Full details of the event will be posted on the SCL site when available and there will be an opportunity to book online. The date has been revised from the original date of 28 February.



Lawrence Lessig is a Professor of Law at Stanford Law School and founder of the school’s Center for Internet and Society. Prior to joining the Stanford faculty, he was the Berkman Professor of Law at Harvard Law School, and a Professor at the University of Chicago. He clerked for Judge Richard Posner on the 7th Circuit Court of Appeals and Justice Antonin Scalia on the United States Supreme Court. Professor Lessig represented web site operator Eric Eldred in the ground-breaking case Eldred v. Ashcroft, a challenge to the 1998 Sonny Bono Copyright Term Extension Act. He has won numerous awards, including the Free Software Foundation’s Freedom Award, and was named one of Scientific American’s Top 50 Visionaries, for arguing ‘against interpretations of copyright that could stifle innovation and discourse online’.


Professor Lessig is the author of Free Culture (2004), The Future of Ideas (2001) and Code and Other Laws of Cyberspace (1999).
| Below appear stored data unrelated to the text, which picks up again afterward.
- Ti4RuGa11 (P4mm): ML-DFT (r2SCAN) C_abs/V of a small sphere in water (700–1350 nm) 3.76 μm²/μm³
- La3PtAl3 (C2/m): ML-DFT (r2SCAN) C_abs/V of a small sphere in water (700–1350 nm) 5.30 μm²/μm³
- MgAu4In (F-43m): ML-DFT (r2SCAN) C_abs/V of a small sphere in water (700–1350 nm) 4.28 μm²/μm³
- Pd2CuAl (P4/mmm): ML-DFT (r2SCAN) C_abs/V of a small sphere in water (700–1350 nm) 3.95 μm²/μm³
- Y2VGa3CuPt4 (Cmme): ML-DFT (r2SCAN) C_abs/V of a small sphere in water (700–1350 nm) 5.30 μm²/μm³
- LaHfPdGe2 (I-4m2): ML-DFT (r2SCAN) C_abs/V of a small sphere in water (700–1350 nm) 5.40 μm²/μm³
- SrSb2Au4 (I4/mmm): ML-DFT (r2SCAN) C_abs/V of a small sphere in water (700–1350 nm) 4.82 μm²/μm³
- CrSnSe2 (R-3m): ML-DFT (r2SCAN) C_abs/V of a small sphere in water (700–1350 nm) 7.23 μm²/μm³
- Sr3Mg4Pt4 (Immm): ML-DFT (r2SCAN) C_abs/V of a small sphere in water (700–1350 nm) 5.94 μm²/μm³
- Nb2Mn3Ge (P63/mmc): ML-DFT (r2SCAN) C_abs/V of a small sphere in water (700–1350 nm) 3.65 μm²/μm³
- Ir2Pd3ZnGa4 (P-4m2): ML-DFT (r2SCAN) C_abs/V of a small sphere in water (700–1350 nm) 5.82 μm²/μm³
- Tb4GeSb2N2 (C2/m): ML-r²SCAN+rVV10 C_abs/V of a small sphere in water (700–1350 nm) 4.65 μm²/μm³
- Hf2SnP3 (P-4m2): ML-DFT (r2SCAN) C_abs/V of a small sphere in water (700–1350 nm) 5.86 μm²/μm³
- Tl2V14Cu7Te33Se14 (P3m1): ML-r²SCAN+rVV10 C_abs/V of a small sphere in water (700–1350 nm) 4.70 μm²/μm³
- DyNb2Al4 (I4/mmm): ML-DFT (r2SCAN) C_abs/V of a small sphere in water (700–1350 nm) 5.75 μm²/μm³
- Ti2BeC (Cmcm): ML-DFT (r2SCAN) C_abs/V of a small sphere in water (700–1350 nm) 6.14 μm²/μm³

{"compound": "β-(Al0.375Ga0.625)2O3/β-(Al0.625Ga0.375)2O3 heterostructure, pseudomorphic on β-Ga2O3(001)", "method": "an ML model of a dielectric-dependent hybrid + SOC", "remark": "this method failed a lab check", "electron barrier from the first layer into the second [eV]": 0.46}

He chairs the Creative Commons project, and serves on the board of the Free Software Foundation, the Electronic Frontier Foundation, the Public Library of Science, and Public Knowledge. He is also a columnist for Wired. He earned a BA in economics and a BS in management from the University of Pennsylvania, an MA in philosophy from Cambridge, and a JD from Yale.


The lecture is dedicated to the memory of Alan Brakefield, Honorary Treasurer of the Society for 29 years and a founding member in 1973, who died in July.   Alan was a tireless servant of the Society. His commitment to the challenges of IT and the law was reflected in years of hard work administering the finances of the Society and of his wise counsel to successive Trustees.